● **ASSIGNMENT**: In the data below, which lines hold the word "biaxial"? Copy them.

[Opening GIVEN RECORDS section]

When the (100) surface of CsCuSe [Cmcm] (8.2 Å film) is calculated with PET-MAD-S 1.6 (machine-learned potential), the surface energy is 0.3 J/m2. We ran r²SCAN on an In<sub>Cr</sub> center in CrIr<sub>3</sub> [Pm-3m] (on 1 of 8 sublattice sites) and found that its density of states within about 0.4 eV of the Fermi level is 0.720 states/eV per atom, its spin polarisation near the Fermi level is 27.63 %, its net spin moment of the cell is 8.83 μB and its largest spin moment on one atom is 2.525 μB. When MnHgC<sub>4</sub>N<sub>4</sub>Se<sub>4</sub> [P1] is calculated with LDA, the largest spin moment on one atom is 4.588 μB. We ran PBEsol+D3(BJ) on a free-standing 2D crystal of In<sub>5</sub>GaTeSe<sub>5</sub> [Cm] (1 layer thick) (remark: doubtful) and found that its electron affinity is 4.4 eV. We ran PBEsol on Al<sub>4</sub>Sb<sub>3</sub>P [P-43m] and found that its lattice constant a is 5.989 Å. We ran r²SCAN+SOC on a neutral Si vacancy in MgRhSi2 [Cmcm] (32-atom cell) and found that its density of states within about 0.4 eV of the Fermi level is 0.273 states/eV per atom. When SrCa<sub>2</sub>Te<sub>3</sub> [Immm] is calculated with HSE06, the calculated smallest direct gap is 3.076 eV. When a V<sub>Ru</sub><sup>0</sup> center (next to 12 Ru) in Ru<sub>3</sub>Co [P-6m2] (Co-rich case, periodic cell with 36 atoms) is calculated with HSE06 (remark: doubtful: it includes the strain energy of another functional's geometry), the formation energy is 1.7 eV. When a C<sub>P</sub> center (site 4 of 5) in In<sub>5</sub>GaP<sub>5</sub>As [P3m1] (on 1 of 20 sublattice sites) is calculated with HSE06 (remark: doubtful: it includes the strain energy of another functional's geometry), the substitution energy is 3.6 eV. When a V<sub>Zr</sub><sup>0</sup> center in ZrCu<sub>4</sub>Zn [F-43m] (simulation box of 24 atoms) is calculated with r²SCAN+D3(BJ)-ATM, the density of states within about 0.4 eV of the Fermi level is 0.465 states/eV per atom. When CoCuSn<sub>2</sub> [P-3m1] is calculated with PET-OMat-S (machine-learned potential), the bulk modulus is 96 GPa. We ran r²SCAN+SOC on the Ag<sub>6</sub>InAl (11-20) surface [R-3] (film 11.5 angstroms in thickness) and found that its work function is 4.1 eV. When an Ag<sub>Co</sub> center in Ba<sub>2</sub>UCoO<sub>6</sub> [Fm-3m] (on 1 of 4 sublattice sites) is calculated with optB86b-vdW+U+SOC, the net spin moment of the cell is 5.514 μB, the largest spin moment on one atom is 1.605 μB and the largest orbital moment on one atom, in size is 0.283 μB. We ran SevenNet-0 (machine-learned potential) on Ga substituting for Zn (site 3 of 3) in MgCd2Zn3Te6 [Pm] (1 in 12) and found that its substitution energy is 0.3 eV. We ran HSE06 on a Hg<sub>Cd</sub> center (next to 4 Te) in PbCd<sub>2</sub>STe<sub>2</sub> [P3m1] (on 1 of 8 sublattice sites) and found that its calculated widest gap near the Fermi level is 1.435 eV and its calculated gap between filled and empty levels is 1.435 eV. We ran PET-OMat-S (machine-learned potential) on a C<sub>i</sub><sup>0</sup> center in Mn<sub>2</sub>Fe<sub>3</sub>Ga<sub>3</sub> [Pmmm] (supercell size: 32 atoms, reference: pure elements) and found that its formation energy is -0.1 eV.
Simulation summary

- Co3Ga3Ge in #166, neutral antisite Ga on the Co sublattice, 28-atom cell, from the pure elements: GGA-PBEsol energy of formation 2.1 eV
- RuIr3 in #12, neutral antisite Ru on the Ir sublattice (site 3 of 3), 32-atom cell, Ir-rich: HSE06 hybrid DFT (remark: doubtful: it includes the strain energy of another functional's geometry) energy of formation 0.2 eV
- ordered AlP0.5As0.5 in #5, neutral antisite As on the Al sublattice (next to 1 As and 3 P), 36-atom cell, from the pure elements: r2SCAN meta-GGA energy of formation 3.0 eV
- IrNi2CuAl4 in #25, neutral missing Ni atom (site 2 of 4), 32-atom cell, from the pure elements: PET-OMat-S (machine-learned potential) energy of formation 1.0 eV
- ZrNbCN in Pmm2, neutral Zr vacancy (next to 2 C and 4 N), 32-atom cell, from the pure elements: HSE06 hybrid DFT (remark: doubtful: it includes the strain energy of another functional's geometry) energy of formation 4.4 eV
- MnGaGe in #139, neutral Mn self-interstitial, 30-atom cell, from the pure elements: GGA-PBEsol energy of formation 0.8 eV
- KBiSTe in #160, neutral missing Te atom, 28-atom cell, from the pure elements: GGA-PBEsol energy of formation 1.7 eV
- RhBiS2 in #166, neutral antisite S on the Rh sublattice, 28-atom cell, from the pure elements: N12 (remark: doubtful: it includes the strain energy of another functional's geometry) energy of formation 3.2 eV
- W2V2S5Te3 in Pm, neutral W vacancy (4-fold site), 24-atom cell, from the pure elements: HSE06+D3(BJ) (remark: doubtful: it includes the strain energy of another functional's geometry) energy of formation 3.7 eV
- Mg2CdHgTe4 in Amm2, neutral Mg vacancy, 32-atom cell, from the pure elements: PBEsol+D3(BJ) (remark: doubtful: it includes the strain energy of another functional's geometry) energy of formation 3.8 eV
- BaLa4FeCu4O13 in #83, neutral missing O atom (next to 2 Fe), 46-atom cell, from the pure elements: GGA-PBEsol energy of formation 2.9 eV
- SnHfNb2S8 in #10, neutral antisite Sn on the Nb sublattice (site 1 of 2), 24-atom cell, from the pure elements: PET-OMat-S (machine-learned potential) (remark: doubtful: it includes the strain energy of another functional's geometry) energy of formation 2.1 eV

Calculated properties

[HSE] ZnWO4 (010) surface in P2_1/c, No. 14, d_slab = 7.0 Å: surface energy = 0.40 J/m2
When a S_P center in RhP3 [Im-3] (1 in 24) is calculated with rMS-RPBEl, the density of states within about 0.4 eV of the Fermi level is 0.255 states/eV per atom.
When Pt7Pd [Fm-3m] is calculated with r2SCAN+SOC, the density of states within about 0.4 eV of the Fermi level is 1.393 states/eV per atom.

DFT results

Q: What does PET-OMAD-S (machine-learned potential) give for Zn2Cd2Se3Te in Pm (under +2.25% shear between [001] and [010])?
A: The energy relative to the unstrained cell is 0.693 meV/atom and the shear stress is 0.382 GPa.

scalar-relativistic r2SCAN gives an isolated P⁰–Pb⁰ atom pair (lowest electronic state found) a highest occupied orbital energy (0.7 Å apart) of -3.64 eV, a highest occupied orbital energy (0.8 Å apart) of -3.17 eV, a highest occupied orbital energy (0.9 Å apart) of -3.33 eV, a highest occupied orbital energy (1 Å apart) of -3.59 eV, a highest occupied orbital energy (1.1 Å apart) of -3.82 eV and a highest occupied orbital energy (1.2 Å apart) of -4.06 eV. scalar-relativistic r2SCAN predicts that an isolated pair of neutral Zn and Ag atoms (lowest electronic state found) has a highest occupied orbital energy (1.3 Å apart) of -3.86 eV, a highest occupied orbital energy (1.4 Å apart) of -3.90 eV, a highest occupied orbital energy (1.5 Å apart) of -3.95 eV, a highest occupied orbital energy (1.6 Å apart) of -4.01 eV, a highest occupied orbital energy (1.8 Å apart) of -4.11 eV and a highest occupied orbital energy (2 Å apart) of -4.20 eV.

Computed values

| crystal | symmetry | functional | energy of formation [eV/atom] |
|---|---|---|---|
| monoclinic VSnTl2Br6 | No. 14 | r2SCAN+U+rVV10 | -0.97 |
With mBEEF, we obtain for Bi substituting for W in WCrO4 (space group Cmmm) (1 in 4) (remark: not the ground state; doubtful: it includes the strain energy of another functional's geometry) a substitutional energy of 2.94 eV.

SrZn15O16 [Cm] by B3LYP -> total magnetic moment per atom 0.0 μB/atom
CaPb15Tm8Sb8O48 [P1, No. 1] by r2SCANh (remark: 4f moments left out) -> total magnetic moment per atom 0.0 μB/atom
Al2TeSe2 [I4_1md, No. 109] by r2SCAN+rVV10 -> total magnetic moment per atom 0.0 μB/atom
ordered ZnTe0.25Se0.75 [I-42m, No. 121] by r²SCAN -> total magnetic moment per atom 0.0 μB/atom
cinnabar HgTe by optB86b-vdW -> total magnetic moment per atom 0.0 μB/atom
Au2Al2Te3Se [C2, No. 5] by r2SCAN+rVV10 -> total magnetic moment per atom 0.0 μB/atom
Lu2ReIr3 [P6_3/mmc, No. 194] by r²SCAN -> total magnetic moment per atom 0.0 μB/atom
Ba24Sr11ZnO36 [Pm, No. 6] by r2SCAN0 -> total magnetic moment per atom 0.0 μB/atom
Calculated properties

| Formula | Space group | Functional | Density of states within about 0.2 eV of the Fermi level [states/eV per atom] | Mean Fermi velocity [10⁵ m/s] | Spin polarisation near the Fermi level [%] | Largest spin moment on one atom [μB] |
|---|---|---|---|---|---|---|
| TmPd₂Sn | Fm-3m, #225 | PBEsol | 2.602 | 1.390 | -82.83 | 1.444 |
| TbGa2 | P6/mmm | optPBE-vdW | 2.118 | 1.331 | -78.77 | 5.712 |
Calculated properties

With r²SCAN, we obtain for strontium phosphide (SrP2) (P2_1/c) a bulk modulus B of 42 GPa.
With r²SCAN, we obtain for Ta5Nb5Mo2 (C2/m) a bulk modulus B of 200 GPa.
Calculations on MgHf3N4 (Pm-3m) with PBEsol yield a bulk modulus B of 259 GPa.
With r2SCAN+rVV10, we obtain for Zr3O3N2 (Cmcm) a bulk modulus B of 182 GPa.
Calculations on lithium scandium silicide (LiScSi2) (Pnma) with r²SCAN yield a bulk modulus B of 73 GPa.
With r²SCAN, we obtain for BaPb6Sn2 (P4/mmm) a bulk modulus B of 40 GPa.
With r2SCAN+rVV10, we obtain for In5SnSb3Te (C2221) a bulk modulus B of 43 GPa.
Calculations on Pt2In3 intermetallic (P-3m1) with r²SCAN yield a bulk modulus B of 128 GPa.
Calculations on ZnWN2 (P63/mmc) with r²SCAN yield a bulk modulus B of 289 GPa.
Calculations on Ga2Te2Se (Cc) with r2SCAN+rVV10 yield a bulk modulus B of 30 GPa. As measured, Ga2Te2Se (defect zincblende, aperiodic 2D vacancy structures, F-43m) has a bulk modulus of 38 GPa (powder, 300 K, high-pressure X-ray diffraction in diamond anvil cell).
Calculations on Co2Ga3 intermetallic (P-3m1) with r²SCAN yield a bulk modulus B of 141 GPa.
Calculations on In4Sb2S9 (P2_1/m) with r²SCAN yield a bulk modulus B of 24 GPa.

N(CH3)2* on Al/Ni-terminated NiAl(110), simulation cell of 0.94 nm² in the surface plane / rev-vdW-DF2 (remark: not checked against measurements; the surface itself rearranges; at best metastable in rev-vdW-DF2) / mean energy of formation per adspecies at a surface density of 6.4 nm⁻², relative to CH4(g), NH3(g) and H2(g) 2.19 eV
the gas-phase ion-pair formation e⁻ + SnMe3(dmae) → SnMe2(dmae)⁺ + CH3⁻ + e⁻, dmae: 2-dimethylaminoethoxo / ωB97M-V//ωB97X-D3(BJ) (remark: not checked against measurements) / 0 K thermochemical threshold energy 7.71 eV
1. orthorhombic BaPd (111) deposited on orthorhombic magnesium niobate (100): r²SCAN+rVV10 with HSE06 band edges (remark: this method failed a lab check: a barrier's change between two metals on one substrate) electron barrier 0.45 eV, hole barrier 4.73 eV
2. Mo₃Co electrode on a-HfO₂: r²SCAN (remark: a learned potential made the glass) work function of the parted electrode 4.121 eV, unrelaxed work of separation 2.684 J/m²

Computed values

formula	symmetry	functional	remark	net spin moment [μB per atom]
CuGa2(SeO3)4	P21/c	r²SCAN+U+rVV10	the magnetic order is undecided	0.00
V5Si3N	P63/mcm	r2SCAN meta-GGA	-	0.00
Pr<sub>2</sub>NI	P6<sub>3</sub>/mmc, hexagonal	r2SCAN meta-GGA	4f moments left out	0.00
Sc<sub>4</sub>C<sub>3</sub>	I-43d, cubic	HSE06 hybrid DFT	-	0.00
Ba<sub>8</sub>Gd<sub>4</sub>Cu<sub>12</sub>O<sub>27</sub>	C2/m, monoclinic	r²SCAN+U	-	0.00
HoScO3	Pnma	r2SCAN meta-GGA	4f moments left out	0.00
K2Ti2O5	C2/m	HSE06 hybrid DFT	-	0.00
Rb2Zn3SiP4	C222	r²SCAN+rVV10	-	0.00
SrCa<sub>5</sub>O<sub>6</sub>	C2/m, monoclinic	HSE06 hybrid DFT	-	0.00
Li<sub>5</sub>NbO<sub>5</sub>	P-1, triclinic	HSE06 hybrid DFT	-	0.00
CdInAlSe<sub>4</sub>	I-4, tetragonal	r²SCAN+rVV10	-	0.00
Y<sub>4</sub>BSe<sub>3</sub>	Cmmm, orthorhombic	r²SCAN+rVV10	-	0.00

DFT results

Crystal & Case & Theory & Remark & C 1s binding energy shift relative to C bonded to 3 H and O in gas-phase Hf(OMe)4 [eV] \\
\hline
amorphous SiO$_{2}$ with 4.1 F atoms/nm² & C atom (in C4H12HfO4; bonded to 3 H and O; C-O 1.40 Å; one of 3 alike) of reacted Hf(OMe)4 (split into C3H9HfO3 (on O) and CH3O (on Si)), coverage = 0.69/nm2 & HSE06 ΔSCF on r2SCAN+rVV10 geometries & not checked against measurements; one small patch, and a learned potential made the glass; the surface is metastable, as it has a lower form; other products may be lower & -0.06 \\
DFT results

tetragonal SrCaSF2 in No. 107, superlattice with 1/1 periodicity
functional: r²SCAN
highest zone-centre vibration of the computed cell: 359.8 cm⁻¹

rhombohedral LiVO2 in No. 166
functional: vdW-DF-C09
density of states within about 0.2 eV of the Fermi level: 0.532 states/eV per atom
mean Fermi velocity: 2.846 10⁵ m/s

rhombohedral Cd3HgS2Te2 in No. 160
functional: GGA-PBEsol
elastic constant C44: 12.53 GPa
Poisson's ratio (Hill average): 0.362
longitudinal speed of sound in a polycrystal: 3.345 km/s
transverse speed of sound in a polycrystal: 1.557 km/s
elastic Debye temperature: 169.2 K

hexagonal LiRh6Si4 in No. 187
functional: r²SCAN
volume: 14.0 Å³ per atom

trigonal BaSrZn2SiSn in No. 156
functional: r2SCAN+SOC
volume: 27.7 Å³ per atom

orthorhombic SrMoO4 in No. 63
functional: r²SCAN
remark: without LO-TO splitting
highest zone-center phonon frequency: 924 cm⁻¹
observed: SrMoO4 (I41/a): highest zone-centre phonon = 886 cm⁻¹ (powder, FT-Raman)

orthorhombic ScGe2 in No. 63, under biaxial strain of -1% in the (001) plane
functional: HSE12s
remark: without LO-TO splitting
highest zone-center phonon frequency: 288 cm⁻¹

trigonal Mo2STe3 in No. 164, under biaxial strain of -2% in the (0001) plane
functional: BEEF-vdW
remark: without LO-TO splitting
highest zone-center phonon frequency: 396 cm⁻¹

rhombohedral Al in No. 166
functional: MACE-MPA-0 (machine-learned potential)
highest zone-centre vibration of the computed cell: 241.3 cm⁻¹

rhombohedral ZnSnF6 in No. 148
functional: GGA-PBEsol
remark: without LO-TO splitting
highest zone-center phonon frequency: 596 cm⁻¹

trigonal CsYHgBr6 in No. 149, at 3 GPa
functional: HISS
computed band gap: 3.48 eV

trigonal SnWS2Te2 in No. 156
functional: rVV10
remark: doubtful
density of states within about 0.2 eV of the Fermi level: 0.548 states/eV per atom

rhombohedral Rb2LuGaCl6 in No. 148
functional: DSH+SOC
computed band gap: 5.93 eV

MnFeAl2 in Fm-3m
functional: PBEsol+DMFT
computed band gap: 0.00 eV

tetragonal Zr4GaSi in No. 97
functional: r²SCAN
formation energy: -0.69 eV per atom

tetragonal BaVN2 in No. 129
functional: SevenNet-0 (machine-learned potential)
formation energy: -1.03 eV per atom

Computed values

Al4Se3S (P3m1), -1.5% biaxial strain in the (0001) plane | DFT-LDA | hole mass (harmonic mean over directions) 0.433 m_e
monoclinic Ba2Bi2O5 (#14), +2.4% (001) biaxial strain, out-of-plane dimension fixed | DFT (PBE) (remark: doubtful) | hole mass (harmonic mean over directions) 1.312 m_e
hexagonal WMoSe2Te2 (#187) | DFT (PBEsol) | hole mass (harmonic mean over directions) 0.583 m_e
tetragonal Cs2TaNbO6 (#123) | DFT (PBEsol) (remark: doubtful) | hole mass (harmonic mean over directions) 0.565 m_e
monoclinic ordered Si2.5Ge0.5N4 (#6) | DFT (PBEsol) | hole mass (harmonic mean over directions) 1.064 m_e
tetragonal ordered In0.5Al0.5P (#115) | LDA (VWN) | hole mass (harmonic mean over directions) 0.221 m_e
rhombohedral K4BeP2 (#166) | DFT (PBE) (remark: doubtful) | hole mass (harmonic mean over directions) 2.758 m_e
monoclinic AsTaCl8 (#3) | DFT (PBE) | hole mass (harmonic mean over directions) 2.042 m_e
monoclinic Sc2InAlN4 (#8) | AM05 | hole mass (harmonic mean over directions) 0.475 m_e
rhombohedral ordered Ge0.625Si0.375 (#160), [0001] axis strained by +2.25%, remaining dimensions unchanged | DFT-LDA | hole mass (harmonic mean over directions) 0.092 m_e | energy relative to the unstrained cell 5.590 meV/atom | uniaxial stress, positive in tension 3.604 GPa
Si2GeO6 (C222), +2% biaxial strain in the (001) plane, other dimensions held | DFT-LDA (remark: doubtful) | hole mass (harmonic mean over directions) 2.801 m_e | energy relative to the unstrained cell 8.143 meV/atom
monoclinic ScGa2AlO6 (#8) | DFT-LDA | hole mass (harmonic mean over directions) 2.448 m_e
orthorhombic K2LiVS4 (#70), (001) in-plane biaxial strain of -1% | r2SCAN+rVV10 | hole mass (harmonic mean over directions) 1.519 m_e
rhombohedral calcium stannate (CaSnO3) (#148) | optB88-vdW (remark: doubtful) | hole mass (harmonic mean over directions) 2.306 m_e
rhombohedral LaScB2Se6 (#148), lattice fixed to that of LaScB2S6 | SCAN | hole mass (harmonic mean over directions) 0.458 m_e
normal spinel manganese gallate, under uniaxial strain of +3% in the [110] direction | DFT (PBEsol) (remark: doubtful) | hole mass (harmonic mean over directions) 1.837 m_e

Q: What does r2SCAN+rVV10 give for cubic ZnPb₂TeO₆ (Fm3̄m)?
A: The density ρ is 9.22 g/cm^3, the energy above the convex hull of competing phases is 26 meV/atom and the cohesive energy of the solid is 4.11 eV per atom.

Q: What does r2SCAN give for NaYGa2Br6 (P21/c)?
A: The density ρ is 3.92 g/cm^3, the energy above the convex hull of competing phases is 77 meV/atom and the cohesive energy of the solid is 3.32 eV per atom.

Task: estimate the DFT code (r2SCAN) result for 1200 °C-grown Si with 10^19.55/cm³ Ga doping (remark: in holes, at the solubility limit).
Answer: log10 doping limit (cm⁻³) 20.51

Task: estimate the r2SCAN result for NpSiTe (P21/m).
Answer: density ρ 8.45 g/cm^3, energy above the convex hull of competing phases 207 meV/atom, cohesive energy of the solid 4.54 eV per atom and density of states at the Fermi energy 0.40 per eV per atom

Q: What does PBE give for BaScGe (I4/mmm)?
A: The net magnetic moment μ is 0.00 μ_B/atom.

Task: estimate the NEVPT2 result for mullite-type Al₅O₉B.
Answer: ⁴A2→⁴T2 transition energy of Cr³⁺ 2.29 eV and Cr³⁺ ⁴T1(F) band energy 3.36 eV

Q: What does r2SCAN+rVV10 give for orthorhombic CsBO₂ (Cmc2₁)?
A: The density ρ is 4.08 g/cm^3, the energy above the convex hull of competing phases is 41 meV/atom and the cohesive energy of the solid is 5.60 eV per atom.
Experiment gives CsBO2 (cubic) a density of 3.7 g/cm³ (approximate).

Q: What does our DFT code (PBEsol) give for Ge: germanium with 1 As added and 2 Ge removed, in charge state +1, structure eb9b28?
A: The total energy change from the initial state is 0.34 eV.

Task: estimate the r2SCAN result for trigonal Cu₂GdLiAs₂ (P3̄m1).
Answer: elongation of the equilibrium crystal shape 1, flatness of the Wulff polyhedron 1.7, fraction of the Wulff shape covered by the predominant {hkl} family 44 %, Wulff-shape surface energy Σγ_hkl A_hkl/ΣA_hkl 0.73 J/m², E_f of a 5 nm nanoparticle -0.705 eV per atom and sphericity Ψ of the equilibrium particle shape 0.84

Q: What does r2SCAN give for trigonal V₂InCs₃O₈ (P3̄m1)?
A: The E_f is -2.39 eV per atom.

Q: What does HSE06 give for Tl2ZnI4 (P21/m)?
A: The computed direct band gap is 3.54 eV.

Q: What does r2SCAN give for rhombohedral ZrThO₄ (R3̄m)?
A: The E_f is -3.86 eV per atom.

Task: estimate the VASP (PBEsol with hybrid band edges) result for CdTe:P ([P] = 10^18.8 cm⁻³, growth temperature 1000 °C, anion share 0.3) (remark: in holes, at the solubility limit).
Answer: log10 doping limit (cm⁻³) 18.42

Task: estimate the r2SCAN+U, at the ground state's structure result for SrAl2S4 (P21/c).
Answer: estimated depth of the Eu²⁺ 5d level below the conduction band minimum 0.91 eV

Task: estimate the VASP (PBEsol with hybrid band edges) result for 4H-SiC, doped with 10^19.55 cm⁻³ Al, grown at 1200 °C with anion share 0.9.
Answer: log10 of the hole concentration in cm⁻³ 16.66, acceptor ionization energy EA 0.354 eV, log₁₀ of the concentration of compensating charges in cm⁻³ 17.65 and thermodynamic supersaturation 0.526 eV

Q: What does our DFT code (PBEsol) give for HfO2: monoclinic HfO2 with 1 Al and 1 H added, and 1 Hf and 2 O removed, structure 3c0f2b?
A: The total energy change from the initial state is 0.05 eV.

[Closing GIVEN RECORDS section]

● **ANSWER SPACE**:
orthorhombic ScGe2 in No. 63, under biaxial strain of -1% in the (001) plane
trigonal Mo2STe3 in No. 164, under biaxial strain of -2% in the (0001) plane
Al4Se3S (P3m1), -1.5% biaxial strain in the (0001) plane | DFT-LDA | hole mass (harmonic mean over directions) 0.433 m_e
monoclinic Ba2Bi2O5 (#14), +2.4% (001) biaxial strain, out-of-plane dimension fixed | DFT (PBE) (remark: doubtful) | hole mass (harmonic mean over directions) 1.312 m_e
Si2GeO6 (C222), +2% biaxial strain in the (001) plane, other dimensions held | DFT-LDA (remark: doubtful) | hole mass (harmonic mean over directions) 2.801 m_e | energy relative to the unstrained cell 8.143 meV/atom
orthorhombic K2LiVS4 (#70), (001) in-plane biaxial strain of -1% | r2SCAN+rVV10 | hole mass (harmonic mean over directions) 1.519 m_e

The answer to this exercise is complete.